From: yangerkun <yangerkun@huawei.com>
To: Jeff Layton <jlayton@kernel.org>, <trondmy@kernel.org>,
<anna@kernel.org>, <chuck.lever@oracle.com>
Cc: <linux-nfs@vger.kernel.org>, <linux-kernel@vger.kernel.org>,
<yangerkun@huaweicloud.com>, <lilingfeng3@huawei.com>,
<zhangjian496@h-partners.com>, <yi.zhang@huawei.com>
Subject: Re: [RFC PATCH] nfs: use nfsi->rwsem to protect traversal of the file lock list
Date: Fri, 8 May 2026 16:33:30 +0800 [thread overview]
Message-ID: <403e3267-70ef-4fb3-9700-0a14d28abc4c@huawei.com> (raw)
In-Reply-To: <163aebb3-4233-4aaa-872c-c36aa3fcb3af@huawei.com>
Gently ping...
在 2026/4/16 11:01, yangerkun 写道:
> Hi Anna and Trond,
>
> Could you please help check if there are any issues with this patch, and
> if there are none, could you help merge it in?
>
> Thanks,
> Erkun.
>
> 在 2026/3/9 22:09, Jeff Layton 写道:
>> On Thu, 2026-02-26 at 09:22 +0800, Yang Erkun wrote:
>>> Lingfeng identified a bug and suggested two solutions, but both appear
>>> to have issues.
>>>
>>> Generally, we cannot release flc_lock while iterating over the file lock
>>> list to avoid use-after-free (UAF) problems with file locks. However,
>>> functions like nfs_delegation_claim_locks and nfs4_reclaim_locks cannot
>>> adhere to this rule because recover_lock or nfs4_lock_delegation_recall
>>> may take a long time. To resolve this, NFS switches to using nfsi->rwsem
>>> for the same protection, and nfs_reclaim_locks follows this approach.
>>> Although nfs_delegation_claim_locks uses so_delegreturn_mutex instead,
>>> this is inadequate since a single inode can have multiple nfs4_state
>>> instances. Therefore, the fix is to also use nfsi->rwsem in this case.

━━━━━━━━━━━━━━━━

Prompt:
Please decide whether each statement below agrees with the email thread about the nfsi->rwsem patch. For each one, answer yes or no and quote the deciding words of the email thread exactly.
1. Lingfeng proposed three solutions.
2. The fix is to use nfsi->rwsem in the case of nfs_delegation_claim_locks as well.
3. An inode is limited to one nfs4_state instance.

━━━━━━━━━━━━━━━━

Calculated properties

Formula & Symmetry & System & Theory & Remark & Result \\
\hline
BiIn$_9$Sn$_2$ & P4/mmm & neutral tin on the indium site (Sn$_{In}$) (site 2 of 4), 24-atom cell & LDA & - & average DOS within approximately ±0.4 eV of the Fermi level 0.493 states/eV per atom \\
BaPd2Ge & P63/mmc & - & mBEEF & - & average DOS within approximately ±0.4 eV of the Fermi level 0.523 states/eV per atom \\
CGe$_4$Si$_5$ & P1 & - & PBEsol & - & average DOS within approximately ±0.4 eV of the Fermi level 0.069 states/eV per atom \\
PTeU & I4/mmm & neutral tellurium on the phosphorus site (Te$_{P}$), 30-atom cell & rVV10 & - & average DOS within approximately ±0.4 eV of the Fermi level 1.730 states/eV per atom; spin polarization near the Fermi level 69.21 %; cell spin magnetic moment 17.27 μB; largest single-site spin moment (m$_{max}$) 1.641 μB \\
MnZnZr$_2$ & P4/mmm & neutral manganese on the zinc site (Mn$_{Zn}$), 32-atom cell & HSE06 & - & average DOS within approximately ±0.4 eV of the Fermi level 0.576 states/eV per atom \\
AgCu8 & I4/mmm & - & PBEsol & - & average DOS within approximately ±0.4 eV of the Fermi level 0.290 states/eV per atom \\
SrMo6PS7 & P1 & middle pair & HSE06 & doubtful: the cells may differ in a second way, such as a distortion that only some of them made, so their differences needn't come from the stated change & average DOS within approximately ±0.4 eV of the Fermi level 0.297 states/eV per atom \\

━━━━━━━━━━━━━━━━

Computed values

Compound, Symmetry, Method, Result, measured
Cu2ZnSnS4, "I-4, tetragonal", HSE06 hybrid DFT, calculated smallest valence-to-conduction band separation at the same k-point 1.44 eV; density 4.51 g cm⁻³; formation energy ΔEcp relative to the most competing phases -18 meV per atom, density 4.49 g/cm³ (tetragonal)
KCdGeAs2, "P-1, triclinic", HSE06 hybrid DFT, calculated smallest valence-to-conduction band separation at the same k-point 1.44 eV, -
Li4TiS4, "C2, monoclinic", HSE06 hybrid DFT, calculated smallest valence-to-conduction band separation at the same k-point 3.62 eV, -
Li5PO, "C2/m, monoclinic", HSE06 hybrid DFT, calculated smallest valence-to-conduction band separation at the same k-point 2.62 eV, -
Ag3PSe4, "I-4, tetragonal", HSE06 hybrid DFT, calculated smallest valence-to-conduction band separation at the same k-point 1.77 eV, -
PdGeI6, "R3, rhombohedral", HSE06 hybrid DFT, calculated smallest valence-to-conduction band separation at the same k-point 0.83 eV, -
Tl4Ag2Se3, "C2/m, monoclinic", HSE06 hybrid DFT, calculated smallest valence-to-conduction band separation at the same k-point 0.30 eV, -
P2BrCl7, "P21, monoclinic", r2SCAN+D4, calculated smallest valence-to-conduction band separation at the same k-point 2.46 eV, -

━━━━━━━━━━━━━━━━

Solution for this task:
1. No: "Lingfeng identified a bug and suggested two solutions"
2. Yes: "the fix is to also use nfsi->rwsem in this case"
3. No: "a single inode can have multiple nfs4_state"